Just over a third (34%) of workers who have experienced a mental health problem in the past five years have felt well supported by their line manager, a new survey has revealed.
New research from the Mental Health Foundation and employee benefits provider Unum, which was released to coincide with Mental Health Awareness Week (8-14 May), shows a stark disconnect exists when it comes to line managers’ understanding of mental health problems in the workplace and the challenges faced by employees who are experiencing distress at work.
According to the research, only half (50%) of line managers feel confident they could recognise signs that a member of their team was suffering from a mental health problem.
Furthermore, the study found line managers “routinely overestimate” how much support is available to employees in their workplace, with 45% of managers saying an employee experiencing a mental health issue would be supported to remain in work by making reasonable adjustments to their role.
However, less than a fifth (19%) of employees said they actually received such support, highlighting the stark disconnect that exists between employees and line managers.
In addition, the research shows that employees place much greater importance on having good relationships with their line managers and do not tolerate the stigma that is often associated with mental health issues.
In fact, nearly two thirds (64%) of workers who have previously experienced a mental health problem said they wanted to see a zero tolerance approach to mental health stigma in the workplace.

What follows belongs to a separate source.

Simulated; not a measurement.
{"formula": "Y5Co2Pt", "space_group": "I4/mcm", "property": "electric field gradients and quadrupole couplings", "method": {"name": "r²SCAN", "program": "our DFT code", "known_error": "In our tests on 74 crystals, none a known magnet or with a U, 83 quadrupole couplings lay typically 10% from the measured ones, but small ones can be far off, and in four salts with nearly degenerate d orbitals Fe's Mössbauer splittings were mostly 1.6 to 3 times too large."}, "notes": ["The gradients are for atoms at rest. Vzz is the tensor's principal value of largest size. A coupling is the size of eQVzz/h, for the isotope's tabulated quadrupole moment Q (Stone, IAEA, INDC(NDS)-0833, 2021). A site's number counts its element's sites in the structure's order. The gradients are calculated with harder PAW data than usual, which can change the gradients at elements other than Pt by about a tenth.", "Spin–orbit coupling is left out, which can move the gradients at and beside Pt. In our tests it moved some heavy elements' by next to nothing, and Bi's in Bi₂Se₃ by over half.", "The gradient at Pt is what is left of large parts that cancel. In our repeats of gradients over 0.3 × 10²¹ V/m² that passed our other checks, our DFT code's and VASP's sizes differed by over a quarter at 3 of 36 sites of Pd and 12 of 55 of Pt.", "The remaining notes are on the crystal's structure and ground state.", "r²SCAN puts the magnetic metals Cr, Fe and Co too low in energy beside many of their compounds, so one that has been made can seem unstable, most of all where that element is among its competing phases.", "r²SCAN can give a metal moments that are too large, or that the real one lacks, and can choose the wrong order."], "caution": "Some of these results are doubtful; see the notes after them.", "values": {"sites": {"Y1": {"Vzz_1e21_V_per_m2": 6.11, "asymmetry": 0.12}, "Y2": {"Vzz_1e21_V_per_m2": 3.42, "asymmetry": 0.24}, "Co": {"Vzz_1e21_V_per_m2": 4.96, "asymmetry": 0.53, "isotope": "59Co", "quadrupole_coupling_size_MHz": 50.3, "highest_NQR_line_MHz": 10.5}}}, "structure": {"cell": {"a": 7.138, "c": 14.584}, "sites": [["Y", "4c", 0, 0, 0], ["Y", "16l", 0.1773, 0.6773, 0.1424], ["Co", "8h", 0.3919, 0.8919, 0], ["Pt", "4a", 0, 0, 0.25]], "relaxed_in": "r²SCAN", "starting_structure": "a calculated one from the Alexandria database"}, "ground_state": {"method": "r²SCAN", "program": "our DFT code", "energy_above_hull_meV_per_atom": 40, "magnetic_order": "antiferromagnetic"}, "notes_on_the_results": {"notes": ["By Löwdin's projections, Pt's d orbitals hold 9.01 electrons, and dxy + dx²−y² − (dxz + dyz)/2 − dz² is +0.02, with z along the axis of Vzz. These counts move charge from anions to cations, so they compare only between sites with like neighbours, and to about 0.03 electron. A positive imbalance makes Vzz more positive, but uneven p orbitals, which aren't counted, often outweigh it.", "At Y1, Y2 and Co, a coarser mesh of k-points may change the gradient by up to a quarter, or by 0.04 × 10²¹ V/m² where it is small.", "The gradients are those of the magnetic state, whose order, uneven filling of the orbitals or slight distortion can give a site a gradient or an asymmetry that the structure's symmetry forbids. Where it makes a site's atoms differ, the largest is given. Vzz runs from +2.62 to +3.42 at Y2 and from −1.43 to +4.96 at Co. An NQR line leaves out the hyperfine field of that order, which would split it.", "Where the asymmetry is near 1, Vzz's sign and axis say little.", "The remaining notes are on the crystal's structure and ground state.", "In its magnetic order, a distortion strains the crystal by up to 1.0%, which is averaged out in the structure that is given."]}, "run_times": {"this_property": ["Our DFT code, r²SCAN single point with electric field gradients, 6 runs (32 atoms, spin-polarised, 800 eV cutoff): from 3.7 min (72 k-points) to 12 min (144 k-points) on 16 vCPUs (AMD EPYC), summing to 50 min.", "Our DFT code, r²SCAN single point (32 atoms, 128 k-points, spin-polarised): 4.9 min on 16 vCPUs (AMD EPYC).", "Together these used 15 vCPU-hours."]}}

In contrast, just 44% of line managers called for the same thing.
Previous experience of a mental health problem can be valuable
The research also found that employees who have experienced a mental health problem can be valuable in supporting colleagues who are going through a similar situation as they are much better prepared to help their co-workers.
This is evident in the fact that 73% of workers who have experienced a mental health problem say they would know how to have conversation with a colleague who was finding it difficult to cope. In comparison, only 60% of line managers who have never experienced a mental health issue said the same.
Overall, the survey found that of the employees who had experienced a mental health problem in the past five years, 58% had chosen to disclose this to their employer. More than half (54%) said they had a positive experience as a result. However, 15% reported a mainly negative experience, and felt discriminated against.
Chris O’Sullivan, head of workplace mental health at the Mental Health Foundation, said: “We need to find ways for employers to promote and protect mental health across their businesses. A key way to do that is through encouraging and supporting those who have relevant experience to use that in their own development, and in providing support to others.”
Liz Walker, HR director for Unum UK, said that while businesses are starting to give mental health problems more attention, more needs to be done going forward.
“There is no excuse to brush this under the carpet any more, it’s time for all organisations and leaders to be more vocal about mental health stigma and take responsibility for improving mental health and wellbeing in the workplace,” she said.